Obama to sign executive order to ignite corporate competition

President Barack Obama sat with Yahoo Finance's Nicole Sinclair to discuss his new Executive Order.

On Friday, President Barack Obama announced he would sign an Executive Order directing every relevant agency of the Federal government to take steps in identifying bottlenecks to competition and to create new ways to increase competition in the economy. The Executive Order puts agencies on a fast-track path to, within 60 days, identify the steps they’ll take.

“Competition is good for consumers,” Obama told Yahoo Finance in an interview at the White House on Thursday. “And ultimately it's good for business. That's the way the free market works. The more competition we have, the more products, services, innovation takes place.”

As one of the first actions in this new, government-wide push, the Commerce Department is filing with the Federal Communications Commission (FCC) to call on it to increase competition in the set-top box market.

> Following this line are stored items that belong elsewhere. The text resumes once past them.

# Neural-network predictions for materials that may not exist (not calculations)

trigonal MnFeSn2Pd10 in P-3m1 by ML-r²SCAN → resistivity at 300 K 17 μΩ cm
triclinic C5H7I3N2 in P-1 by ML-r²SCAN+rVV10 → electron effective mass 2.3 m_e
monoclinic SbPO4(001) in P21/m, from the bulk band edges by ML-HSE → ionization potential 7.0 eV
monoclinic RuRhIr2Au2 in P2/m by ML-r²SCAN → bulk modulus 239 GPa
amorphous Sb79W9Al9Hf3 oxide by ML-r²SCAN (remark: a learned potential made the glass) → static dielectric constant 15
PbSnO3–BaZrxSn1−xO3 (x = 0.5) heterointerface, (001) orientation, at the in-plane lattice constant of Ba0.5Ca0.5HfO3 by an ML model of a dielectric-dependent hybrid+SOC (remark: this method failed a lab check) → electron barrier from the first layer into the second 2.8 eV
hexagonal GaN (11-20)/cubic Rb2Se (111), fit 2 by ML-r²SCAN+rVV10 with HSE06 band edges → valence offset (film less substrate) -1.0 eV
β-(InxGa1−x)2O3 (x = 0.125)–β-Al0.25In0.25Ga1.5O3 heterointerface, (010) orientation, at the in-plane lattice constant of β-Al0.75In0.25GaO3 by an ML model of a dielectric-dependent hybrid+SOC (remark: this method failed a lab check) → hole barrier from the first layer into the second 0.0 eV
orthorhombic Zr3Cu6Sn5 in Immm by ML-r²SCAN → resistivity at 300 K 46 μΩ cm
orthorhombic YWO4(111) in Cmmm, from the bulk band edges by ML-r²SCAN+U → ionization potential 5.0 eV
β-(AlxIn1−x)2O3 (x = 0.75)–β-(AlxGa1−x)2O3 (x = 0.375) heterointerface, (010) orientation, at the in-plane lattice constant of β-Al0.5In0.5GaO3 by an ML model of a dielectric-dependent hybrid+SOC (remark: this method failed a lab check) → hole barrier from the first layer into the second -0.3 eV
Sr3La9IrRh2 in P63/mmc, (10-10) surface by ML-r²SCAN → surface energy 0.6 J/m2
amorphous Tb2Ti2O7 on GaSb by ML-r²SCAN with hybrid band edges (remark: a learned potential made the glass; this method failed a lab check; 4f levels left out) → electron barrier 1.5 eV
tetragonal Fe8Ge9OsC3 in P4/m by ML-r²SCAN → formation energy 0.2 eV/atom
hexagonal Ti2InN (0001)/fluorite-type NiSi2 (111) by ML-r²SCAN+rVV10 (remark: this method failed a lab check) → work of separation 3.9 J/m²
CsNb4Li3W8O32 in P-1 by ML-HSE → estimated band gap 0.7 eV
cubic W3Pd2C(211) in P4132 by ML-r²SCAN → work function 4.4 eV
Fm-3m NdSe(100) on Pnma SrH2(100) by ML-r²SCAN+rVV10 with HSE06 band edges (remark: this method failed a lab check; 4f levels left out) → electron barrier 1.0 eV
β-Ga2O3/β-Al1.5In0.5O3 on β-AlGaO3(010) by an ML model of a dielectric-dependent hybrid+SOC (remark: this method failed a lab check) → hole barrier from the first layer into the second 0.2 eV
monoclinic MnNiP4S12 in C2/c by ML-r²SCAN → hole mass 5 m_e
tetragonal Be4Te3Se in P-4m2, Mn dopant on a Be site (Mn_Be) by ML-r²SCAN with HSE06 band edges (remark: further charges may be stable) → transition level above valence band (+1/0) 0.0 eV
tetragonal BeO in P42/mnm, Li dopant on a Be site (Li_Be), defect formation energy minimized over growth conditions by ML-r²SCAN with HSE06 band edges (remark: further charges may be stable) → formation energy with Fermi level in mid gap -1.0 eV
orthorhombic C4H12N6 in Cccm by ML-r²SCAN+rVV10 → bulk modulus 18 GPa
MgSe–In0.1875Al0.5625Ga0.25As heterointerface, (001) orientation, at the in-plane lattice constant of GaAs by ML-HSE06+SOC (remark: this method failed a lab check) → hole barrier from the first layer into the second -1.6 eV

Cable and satellite TV boxes sit on televisions in hundreds of millions of American homes, showing up on every month’s bill as “converter rental.” According to analysis by the White House, the cost cable set-top boxes — on average $231 to rent per year — has risen 185% while the cost of computers, televisions and mobile phones has dropped by 90%.

“It's been tied to the provider, and you rent it and consumers spend billions of dollars on this every single year,”  Obama said. “There hasn't been much innovation”

The effort to open up the set-top box market is just part of a broader effort for the administration.

“The idea is that whether we're talking about financial services, whether we're talking about products like the box on your cable TV — across the board if we have more players who can potentially participate, fewer barriers to entry, the rules aren't rigged, then you get more people trying to get your business and you get better products at cheaper prices,” he said.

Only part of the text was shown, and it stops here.